I hate the mantra of “just look away.” I think when we tell men to just look away from anything they find attractive we are weakening them (they become a victim) and as result, we weaken God’s power in them. Jeremy works with college students and they don’t all dress “appropriately” but I’d never tell him to just look away. I’d say look harder, find her heart, pray that God would show you His heart for her. I pray the same things for my sons: that they would not be men who look away but men who see women through God’s eyes. Men who delight in the inside and outside beauty God has blessed the women in their lives with. Men who can encourage and build up their sisters in Christ. Men who are really ready to be leaders and are not just following the footsteps of their father Adam and still blaming the woman.  

God can have victory over sin! They idea that coveting a women’s body is this never ending battle for Christian men just seems ridiculous to me. This is the God who created the world in seven days, parted the red sea, sealed lions mouths, healed illness, and conquered death; but the men who are suppose to be his followers cannot help but covet when they see “immodestly” dressed women. Philippians 4:6-7 says “do not be anxious about anything, but in everything by prayer and supplication with thanksgiving let your requests be made know to God. And the peace of God, which surpasses all understanding will guard your hearts and your minds in Christ Jesus,” The world, and sadly the Christian world, has told men that lustful thoughts are “everyman’s battle”. But God surpasses our understanding; he can bring peace and guard men’s hearts. Men do not need to continue to take on the role of “victim”. Maybe I'm being dramatic but it feels like this is the only sin Evangelicals don’t expect restoration from. 

I believe God is sovereign. I’m not sure why but He has decided to call me one of his beloved children and I know that He could have done this in lots of ways but in my life He used men who didn’t choose to “just look away” or decide I was a temptress. I didn’t grow up in a Christian home, I actually come from a broken and abusive home. I came to Christ as a teenager and while I wasn’t trying to dress like a harlot I wasn’t by any means trying to dress modestly either. As a high schooler, I went to church by myself. It was awkward at first but I was quickly welcomed in by other people’s families. I didn’t have a good father influence growing up - I was either a burdened or a sexual object. The men from my church who embraced me, saw me, and loved me despite my short skirts or straps gave me a clear picture of who God was. Wives of these men could have judged me, isolated me, or told me I was a temptress but instead they also embraced me. (Side-note, when we tell men to “look away” we also tell their wives that these women are their enemies.) It was through these families that I learned to dig in to God’s word, to seek Him in prayer, and to strive to follow His laws. When I choose to throw out a piece of “in-modest” clothing or to not buy a item, it’s because I want to honor God. 

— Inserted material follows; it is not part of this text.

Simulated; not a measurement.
{"formula": "InSbO3", "space_group": "R3m", "property": "refractive index and optical absorption", "method": {"name": "r²SCAN by independent particles, moved to HSE06's gap, without excitons, local fields, phonons or spin–orbit coupling", "program": "dft", "known_error": "In our tests on 54 crystals with direct gaps over 1.2 eV, it missed the refractive index measured below the gap by 3% on average, while Abbe numbers were about a quarter too high, and absorption near the edge was often only half the measured."}, "notes": ["If p, d or f levels of Sb form a band edge, spin–orbit coupling mixes them, which can brighten a weak or forbidden transition, though not one that parity forbids.", "The remaining notes are on the crystal's structure and ground state.", "The gap in r²SCAN is typically 20 to 30% too narrow, by our tests."], "structure": {"cell": {"a": 5.961, "c": 7.694}, "sites": [["In", "3a", 0, 0, 0], ["Sb", "3a", 0, 0, 0.3898], ["O", "9b", 0.1853, 0.8147, 0.8895]], "relaxed_in": "r²SCAN", "starting_structure": "a calculated one from the Open Quantum Materials Database"}, "values": {"refractive_index_at_long_wavelengths": 2.01, "electronic_permittivity": 4.03, "refractive_index_at_589_nm": 2.06, "refractive_index_at_589_nm_by_polarisation": {"across c": 2.08, "along c": 2.03}, "birefringence_at_long_wavelengths": 0.037, "birefringence_at_589_nm": 0.047, "abbe_number": 26, "onset_of_direct_absorption_at_1_per_μm_eV": 4.96, "onset_above_band_gap_eV": 0.77, "onset_of_direct_absorption_at_10_per_μm_eV": 5.05, "direct_absorption_at_589_nm_per_μm": 0, "efficiency_of_an_ideal_solar_cell_0.5_μm_thick_by_direct_absorption_percent": 0.0}, "ground_state": {"method": "r²SCAN", "program": "dft", "energy_above_hull_meV_per_atom": 78, "magnetic_order": "none"}, "notes_on_the_results": {"notes": ["Every transition is moved up by 0.80 eV, which makes the least direct gap 4.94 eV, as in HSE06. The band gap in HSE06 is 4.19 eV, and without phonons nothing is absorbed between the two.", "The transition across r²SCAN's least direct gap, at Γ, is forbidden or nearly so: its Kane energy 2|p|²/m is under 0.01 eV. The first transition at that point whose mean Kane energy is 1 eV or more lies 0.13 eV higher.", "Up to 12 eV, the mean ε₂, smoothed by 0.1 eV, has peaks of 4.8 at 5.6 eV, 6.8 at 6.8 eV, 5.2 at 7.5 eV and 4.1 at 8.7 eV.", "The onsets share the error of HSE06's gap. In our tests on crystals other than halides to which it gave 4 to 6 eV, HSE06 missed 14 measured band gaps by 0.4 eV on average, nearly always too narrow, and 28 edges of absorption by as much, either way."]}, "run_times": {"this_property": ["HSE06 single point with band energies (5 atoms, 80 k-points, bands at 4 k-points): 15 s on 16 vCPUs (Intel Xeon).", "r²SCAN single point with independent-particle optics (5 atoms, 256 k-points, 41 bands, k·p interpolation between the k-points): 19 s on 4 vCPUs (Intel Xeon).", "r²SCAN single point with independent-particle optics (5 atoms, 256 k-points, 1 k-point for the optics, 10 empty bands): 8 s on 4 vCPUs (Intel Xeon).", "Together these used 5.8 vCPU-minutes."]}}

However, when I’m told over and over again that the men in Christianity (who are suppose to be our leaders) cannot control their thoughts, that they cannot help but covet, that for some reason this area cannot be changed, my heart aches! It aches because I feel like I can’t be creative or expressive, qualities that didn’t come alive until after I met Christ. It aches because all of a sudden I feel unsafe among Christian men; just like the twelve-year-old who felt unsafe in front of her stepdad - "what if I do something wrong?" This thought makes me fear for my daughter, who is so young and innocent, but already loves to look pretty. It aches because it awakens a fearful doubt - what God is this (that I call my own), if He can't change the lustful hearts of the men who claim to follow him. 


  1. What a beautiful, well-expressed post. It brought tears to my eyes. Thank you.